Opinion: has doing nothing become a work of art?

A new art installation that gives gallery staff five weeks off work should prompt us all to reconsider the balance between work and life, writes Cathryn Newbery

Head down to Chisenhale Gallery in central London before 29 May and you’ll find no art on the walls, no phones ringing, no staff ready to greet you. Because its current installation, 5 weeks, 25 days, 175 hours, by German artist Maria Eichhorn, is a totally empty gallery, closed to the public for its duration.

Staff can do whatever they like during their break: there are no rules, no guidelines and no stipulation that they must report back at the end.

In the show’s notes, the exhibition is framed as “a consideration of how we assign value to time”. Is time only valuable when we are at work and being ‘productive’ (whatever that means), or can we still derive personal value from our activities outside of the workplace, it asks.

“The concept of free time and our striving for a mythic ‘work-life balance’ are worth consideration,”writes the Guardian’s art critic, Adrian Searle. “When working life is so precarious and borderless, frequently conducted on short-term or zero-hours contracts, and our social lives become ever-more instrumentalised in the service of it, balance goes out the window.”

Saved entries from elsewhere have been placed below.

DFT results

1. amorphous SiO2 terminated with free OH groups at 1.4 per nm², etch step (*O)2SiF2 + HF(g) → (*O)SiF3 + *OH (HF breaking the Si-O back bond, with a neighbouring group of the surface as the proton's relay; once the site has reacted with 1 HF), at the Si atom initially bonded to two F (1.58, 1.58 Å) and two O (1.59, 1.60 Å), 1.60 Å bond cleaved, 1.45 nm² surface cell: r2SCAN+rVV10 (remark: one patch of a glass that a learned potential made; one site of one small amorphous model; other bonds change too; the surface is metastable, as it has a lower form) ZPE correction to E_a (adsorbed state → TS) -0.09 eV, zero-point energy difference, transition state minus isolated reactants -0.01 eV
2. otherwise clean germanium (001)-(2×1) surface, reaction In(CH3)2* → InCH3* + CH3* (decomposition of an adsorbed fragment; the group's CH3 moves to a surface Ge atom that is bonded to its site, and its In atom bonds to a surface Ge atom that is two bonds from its site) at neighbouring atoms of two dimers in one row (Ge-In(CH3)2 and Ge-CH3), 2.56 nm² surface cell: r2SCAN+rVV10 (remark: the surface rearranged as it relaxed) ΔZPE‡ -0.02 eV, ZPE contribution to the reaction energy ΔE 0.03 eV
3. H-covered Si(111), reaction SiHCl(g) + H* → SiH2Cl* (insertion in a surface bond) at a surface Si atom, 1.15 nm² cell: r2SCAN+rVV10 ΔZPE (adsorbed reactants → transition state) -0.01 eV, zero-point correction to E_TS − E(separated reactants) 0.04 eV, vibrational zero-point contribution to the adsorption energy ΔE_ads in the pre-reaction complex 0.05 eV, zero-point correction to the reaction energy (from the separated reactants to the product) 0.11 eV
4. hydrogen-passivated silicon (001) 2×1 surface having SB steps with rebonded edge atoms, reaction H* + H* → H2(g) (recombinative desorption) at two neighbouring rebonded atoms at a step's foot (Ge-H and Ge-H), 4.73 nm² surface cell: r2SCAN+rVV10 ΔZPE‡ -0.07 eV, zero-point energy correction to the reaction energy to the separated products -0.14 eV
5. hydroxylated bixbyite In2O3(111), OH_br density = 3.4 nm⁻² (br = bridging), reaction O-H* + SiH(NMe2)3 → O-SiH(NMe2)2* + HNMe2 (first ligand exchange), 1.78 nm² surface cell: r2SCAN+rVV10 zero-point vibrational energy (ZPVE) correction to the barrier height, measured from the adsorbed state 0.01 eV, zero-point vibrational contribution to the energy of the activated complex, relative to the separated reactants 0.02 eV, change in the pre-reaction adsorption energy on including ZPE 0.01 eV, ZPE correction to the reaction energy, separated reactants → separated products 0.00 eV
6. β-ZrF4 (100) surface, ligand transfer F* + BCl3 → Cl* + BFCl2, which hands Cl to a top Zr atom (originally bonded to 6 F; already with 2 Cl in place of as many F), 1.54 nm² surface cell: r2SCAN+rVV10 ΔZPE of activation from the adsorbed state 0.00 eV, zero-point contribution to the energy of the transition state above the separated reactants 0.02 eV, ZPE contribution to the adsorption energy of the unreacted adsorbed state 0.02 eV
7. pristine Ir(111) surface, reaction Ta(NMe2)5 → Ta(NMe2)4* + NMe2* (dissociative adsorption), 1.02 nm² surface cell: r2SCAN+rVV10 (remark: crowded by its periodic images) zero-point vibrational energy (ZPVE) correction to the barrier height, measured from the adsorbed state -0.02 eV, zero-point vibrational contribution to the energy of the activated complex, relative to the separated reactants -0.03 eV
8. otherwise H-covered Si(001)-2×1, with one C atom in the nearest like top site that isn't bonded to the site, reaction SiH2Cl2(g) → SiH2Cl* + Cl* (dissociative adsorption) at the two atoms of one dimer (bare Si and bare Si), 2.36 nm² cell: r2SCAN+rVV10 zero-point vibrational energy (ZPVE) correction to the barrier height, measured from the adsorbed state -0.01 eV, zero-point vibrational contribution to the energy of the activated complex, relative to the separated reactants 0.00 eV, change in the pre-reaction adsorption energy on including ZPE 0.01 eV, ZPE correction to the reaction energy, separated reactants → product 0.02 eV
9. β-Si3N4(0001) (NH2: 6.0 nm⁻², NH: 6.0 nm⁻²), etch step (*N)2ZrF2 + H2O(g) → (*N)ZrF2(OH) + *NH (H2O breaking the Zr-N back bond; once the site has reacted with 1 HF; Zr in place of the reacting Si atom; the site also has a dative bond to *NH; the site also has a dative bond to *NH2), 1.50 nm² surface cell: r2SCAN+rVV10 ZPE correction to E_a (adsorbed state → TS) -0.09 eV, zero-point energy difference, transition state minus isolated reactants 0.00 eV, ZPE(adsorbed reactant state) − ZPE(separated reactants) 0.09 eV, zero-point energy correction to the reaction energy relative to the separated reactants 0.09 eV
10. fluorinated monoclinic HfO2(-111), with 18.3 F per nm², ligand transfer F* + Si(CH3)4 → CH3* + SiF(CH3)3, which hands CH3 to a top Hf atom (originally bonded to 5 F and 3 O), 1.31 nm² cell: r2SCAN+rVV10 (remark: other bonds change too; the starting site has a lower form; the surface is metastable, as it has a lower form) ΔZPE of activation from the adsorbed state -0.01 eV, zero-point contribution to the energy of the transition state above the separated reactants 0.03 eV
11. hydroxylated α-Al2O3(1-102), with 4.1 terminal OH and 4.1 bridging OH per nm², reaction O-H* + SiMe3(NMe2) → O-SiMe3* + HNMe2 (first ligand exchange), 1.22 nm² surface cell: r2SCAN+rVV10 (remark: other bonds change too; the saddle may be that of another motion) zero-point vibrational energy (ZPVE) correction to the barrier height, measured from the adsorbed state 0.03 eV, zero-point vibrational contribution to the energy of the activated complex, relative to the separated reactants 0.07 eV
12. fluorinated hexagonal wurtzite (P6_3mc) ZnO(10-10) with 11.9 F/nm², ligand transfer F* + Hacac → acac* + HF, which hands acac to a top Zn atom (originally bonded to 4 F and 1 O), 1.34 nm² surface cell: r2SCAN+rVV10 (remark: the surface is metastable, as it has a lower form) ΔZPE of activation from the adsorbed state -0.07 eV, zero-point contribution to the energy of the transition state above the separated reactants -0.05 eV, ZPE contribution to the adsorption energy of the unreacted adsorbed state 0.02 eV, ZPE correction to the reaction energy (separated reactants → separated products) -0.09 eV
13. (110) surface of molybdenum carrying 0.9 Cl per nm² on the terrace, etch step *MoO2Cl + *Cl → MoO2Cl2(g) (the Mo is an adatom, and takes Cl from the terrace), 1.12 nm² surface cell: r2SCAN+rVV10 zero-point energy correction to the barrier height -0.02 eV, zero-point correction to the reaction energy to the separated products 0.01 eV
14. hydroxylated anatase TiO2(001) surface with a terminal OH density of 4.7 nm⁻², reaction O-H* + O-Ti(NMe2)3* → (O)2Ti(NMe2)2* + HNMe2 (later ligand exchange; following O-H* + Ti(NMe2)4 → O-Ti(NMe2)3* + HNMe2; the grafted Ti is bonded to one O of the surface), 1.28 nm² surface cell: r2SCAN+rVV10 zero-point correction to the activation barrier (from an intermediate) -0.01 eV
15. otherwise clean GaAs(110), reaction Ga(CH3)2* → GaCH3* + CH3* (decomposition of an adsorbed fragment; the group's CH3 moves to a surface Ga atom that is bonded to its site, and its Ga atom bonds to a surface As atom that is two bonds from its site) at two bonded surface atoms (Ga-CH3 and As-Ga(CH3)2), 1.35 nm² cell: r2SCAN+rVV10 ΔZPE‡ -0.02 eV, ZPE contribution to the reaction energy ΔE 0.00 eV
16. otherwise bare Si(001)-(2×1) with one P atom immediately beneath the site, reaction GeH3* → GeH2* + H* (decomposition of an adsorbed fragment; the group's H moves to a surface Si atom that is three or more bonds from its site, and its Ge atom bonds to a surface Si atom that is two bonds from its site) at the two atoms of one dimer (Si-GeH3 and Si-H), 2.36 nm² surface cell: r2SCAN+rVV10 (remark: a bare dimer is flat rather than buckled in some state; its electronic state is in doubt) ΔZPE‡ -0.10 eV
17. (0001) surface of rhenium carrying 3.8 F per nm² on the terrace, etch step *ReO3 + *F → ReO3F(g) (the Re is an adatom, and takes F from the terrace), 1.05 nm² surface cell: r2SCAN+rVV10 (remark: the saddle covers only part of the step) zero-point energy correction to the barrier height -0.02 eV
18. Nb(110) with 0.8 Cl per nm² on its terrace, etch step *NbCl + *Cl → NbCl2(g) (the Nb is an adatom, and takes Cl from the terrace), 1.23 nm² cell: r2SCAN+rVV10 zero-point energy correction to the barrier height -0.01 eV
19. adsorbate-free Si(001)-(2×1) with one As atom immediately below the reaction site, reaction AsH3(g) → AsH2* + H* (dissociative adsorption) at the two atoms of one dimer (bare Si and bare Si), 2.36 nm² surface cell: r2SCAN+rVV10 zero-point vibrational energy (ZPVE) correction to the barrier height, measured from the adsorbed state -0.09 eV, zero-point vibrational contribution to the energy of the activated complex, relative to the separated reactants -0.01 eV, change in the pre-reaction adsorption energy on including ZPE 0.07 eV, ZPE correction to the reaction energy, separated reactants → product 0.07 eV
20. NH2/H-terminated AlN(10-10) (one NH2 per surface Al, one H per surface N), reaction N-AlMe2* + N → N-AlMe(CH2)* + NH (hydrogen abstraction by a radical; following N-H* + AlMe3 → N-AlMe2* + CH4; the grafted Al is bonded to one N and one NH2 of the surface), 0.93 nm² supercell: r2SCAN+rVV10 ΔZPE (adsorbed reactants → transition state) -0.17 eV, zero-point correction to E_TS − E(separated reactants) -0.16 eV, ZPE correction to the reaction energy from separated reactants to separated products -0.15 eV
21. (0001) surface of ruthenium carrying 6.0 Cl per nm² on the terrace, etch step *RuOCl + *Cl → RuOCl2(g) (the Ru is an adatom, and takes Cl from the terrace), 1.01 nm² surface cell: r2SCAN+rVV10 (remark: the saddle may be that of another motion) zero-point energy correction to the barrier height 0.00 eV
22. H-covered In0.5Ga0.5P(001)-2×2, reaction PH3(g) + H* → PH2* + H2(g) (exchange with a surface group; the molecule's H atom bonds to the surface group's H atom, and the rest of the molecule stays on the surface) at a surface P atom, one H on each dimer, 1.28 nm² cell: r2SCAN+rVV10 (remark: one random arrangement of the alloy) zero-point vibrational energy (ZPVE) correction to the barrier height, measured from the adsorbed state -0.09 eV, zero-point vibrational contribution to the energy of the activated complex, relative to the separated reactants -0.05 eV, change in the pre-reaction adsorption energy on including ZPE 0.04 eV, ZPE correction to the reaction energy, separated reactants → separated products -0.12 eV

Think of all that time you spend outside of work, keeping up with your personal development, networking or reading articles – let alone the hours in the car or shower mulling over things you’ve forgotten to do or crises you’re trying to solve. When was the last time you truly switched off? Has time truly ‘off’ work become a luxury that the modern-day professional simply cannot afford? And should we, the HR community, be doing more to lead by example?

Before they were sent home, Eichhorn interviewed gallery employees about their jobs – what they enjoy doing, how they keep on top of their workloads and how they hope to progress in the future – a mini appraisal, if you will. One modern bug-bear was singled out for particular criticism.

“Emails can be a tyranny… striking a balance between big-picture thinking and immediate tasks can be difficult,” said one member of staff. The good news for them is that no emails will pile up in their absence: all messages are being automatically deleted for the duration of the project.